Storing food is not the answer.
Producing your own food is the answer.
As you said, they’ll continue to inflate the costs while subsidizing the takers. Just another wealth transfer there.
Produce your own food, thwart them.
This article gets things essentially backwards. Americans currenly spend less than 10 percent of our disposable incomes on food. The USDA figure for 2011 was 5.7 percent of disposable income on food at home, and 4.1 percent on food away from home. Note as well that food at home includes a lot of high convenience heat-and-serve foods. I personally haven’t killed a chicken in 45 years, and I get most of my vegetables in boxes from the freezer section.
The percentage of disposable income spent on food in the U.S. has been trending downward for decades and is now the lowest percentage figure in the world.
It’s also important to note that the commodity value of the foods eaten in the U.S. is about 14 percent. This too has been trending downward for years.
Calories are cheap.
Why then does food seem expensive? Glad you asked. It’s because as incomes rise, people choose to eat higher on the food chain, and we start buying many value added attributes: freshness, convenience, better taste, convenience, higher nutritional content, convenience, indulgence of superstition and food fetishism (organics), convenience, safety (and the perception of safety through branding), convenience, entertainment value and snob appeal (proliferating festival markets that become yuppie meccas on sunny Saturdays).
And did I mention that Americans pay a lot for convenience? I shop mostly in a plain-jane Safeway that has upgraded in recent years, but which is still fairly close to its utilitarian roots in a transitional neighborhood. This is a basic city grocery, not an upscale yuppie food palace (not even the famouss social Safeway in Georgetown...). Even so, I have access to a remarkably international cuisine at a price and quality point my grandparents could not have imagined. This means paying for a global logistics system and armies of clerks to stock the shelves. But I don’t mind this one bit. No siree; I remember canned asperagus, and I don’t begruge the modern grocery one bit.
Calories are cheap. But most of our food dollar is spent on other attributes. The same is true in Western Europe, Japan, and a few other places. But now a huge chunk of the developing world is climbing the food chain as well. That will affect pricing in a big way. It is hard to be a left-behind in a society that is fast developing a high value added food economy. That’s a transitional issue the emerging economies will have to tackle.
No one in the city would be able to raise a crop to maturity during a crisis of that sort. Only those living in a cooperative community way out in the boonies may survive.
Soylent Green, anyone?
Yup. I was going to post it, but checked first to see if anyone else had. You are correct. This is where it is going. The haves will have the money for it and those that don’t will starve. One of the judgments of Revelation.

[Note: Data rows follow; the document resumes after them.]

Calculated properties

According to DFT (r2SCAN), KNi2In6Ga3 [P6/mmm, no. 191] has a formation energy of -0.25 eV/atom.
According to DFT (r2SCAN), Rb2K2BeAs2 [R-3m, no. 166] has a formation energy of -0.54 eV/atom.
At the DFT (r2SCAN) level, NaCoAs [P4/nmm, no. 129] shows a formation energy of -0.33 eV/atom.
At the DFT (r2SCAN) level, K4MgCl6 [R-3c] shows a formation energy of -2.24 eV/atom.
At the DFT (r2SCAN) level, Pd5InSi [P4/mmm] shows a formation energy of -0.61 eV/atom.
At the DFT (r2SCAN) level, InSn2Ta3O10 [P4/mmm] shows a formation energy of -2.33 eV/atom.
At the DFT (r2SCAN) level, LiHgB3O6 [P2_1/c, no. 14] shows a formation energy of -2.17 eV/atom.
At the r2SCAN+rVV10 level, Li2ThP2 [P-3m1, no. 164] shows a formation energy of -1.21 eV/atom.
At the r2SCAN+rVV10 level, NaInNb2Te4 [P-3m1, no. 164] shows a formation energy of -0.58 eV/atom.
At the DFT (r2SCAN) level, CaBN [Cmcm] shows a formation energy of -1.03 eV/atom.
At the rev-vdW-DF2 level, cubic perovskite LiBaH3 shows a formation energy of -0.60 eV/atom.
According to DFT (r2SCAN), Pd3B [Pnma] has a formation energy of -0.27 eV/atom.
At the DFT (r2SCAN) level, Ho2TiO5 [Pnma, no. 62] shows a formation energy of -3.79 eV/atom.
At the hybrid DFT (HSE06) level, Zn6SiO8 [Cm, no. 8] shows a formation energy of -1.69 eV/atom.
According to DFT (r2SCAN), Li2BaCdSb2 [P3m1, no. 156] has a formation energy of -0.85 eV/atom.
At the r2SCAN+rVV10 level, Bi2In2Se3 [R-3m] shows a formation energy of -0.46 eV/atom.
At the DFT (r2SCAN) level, MgPd2H2 [I4/mmm, no. 139] shows a formation energy of -0.27 eV/atom.
According to DFT (r2SCAN), RbLi2Sb [Pmmn, no. 59] has a formation energy of -0.69 eV/atom.
At the r2SCAN+rVV10 level, Cs2NiF6 [Fm-3m] shows a formation energy of -2.54 eV/atom.
At the hybrid DFT (HSE06) level, Na3LuTiO5 [P1] shows a formation energy of -2.64 eV/atom.
At the DFT-PBEsol level, HfTi2C [Cmmm, no. 65] shows a formation energy of -0.46 eV/atom.
At the DFT (r2SCAN) level, Li7SbS6 [R3, no. 146] shows a formation energy of -1.15 eV/atom.
At the r2SCAN+rVV10 level, RbSbBr6 [C2/c, no. 15] shows a formation energy of -0.91 eV/atom.
At the hybrid DFT (HSE06) level, MgZn2N2 [P-3m1, no. 164] shows a formation energy of -0.20 eV/atom.
At the DFT (r2SCAN) level, ZrBe5 [P6/mmm, no. 191] shows a formation energy of -0.26 eV/atom.
At the DFT (r2SCAN) level, LiHgS [I4/mmm, no. 139] shows a formation energy of -0.76 eV/atom.
At the DFT (r2SCAN) level, NaLiBeF4 [Pnma, no. 62] shows a formation energy of -3.29 eV/atom.
According to vdW-DF-cx, TiSi3Se4S4 [P-4, no. 81] has a formation energy of -0.61 eV/atom.
At the DFT (r2SCAN) level, BaIn2 [Imma] shows a formation energy of -0.66 eV/atom.
According to r2SCAN+rVV10, BaSi2Se5 [Pnma, no. 62] has a formation energy of -0.99 eV/atom.
According to r2SCAN+rVV10, CsLuCdTe3 [Cmcm, no. 63] has a formation energy of -1.25 eV/atom.
According to r2SCAN+rVV10, CsHgCl3 [P3_221, no. 154] has a formation energy of -1.50 eV/atom.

One thing we know for sure...
The EBT zombies aren’t interested in brains.
The 12 week drought map is an improvement over the previous summer and spring.
It doesn't matter how much food is grown in this county, IF TRUCKS STOP THERE IS NO FOOD AT THE GROCERY. If there is no power, trucks stop. If the economy crashes, trucks stop. If the sun sends out a huge solar flare which hits this country, trucks stop. If a nuclear bomb explodes over the US, trucks stop. Hurricanes take out power but that is regional and recovers, earthquakes are regional, not covering the entire US.
No trucks = no food (unless you store beforehand).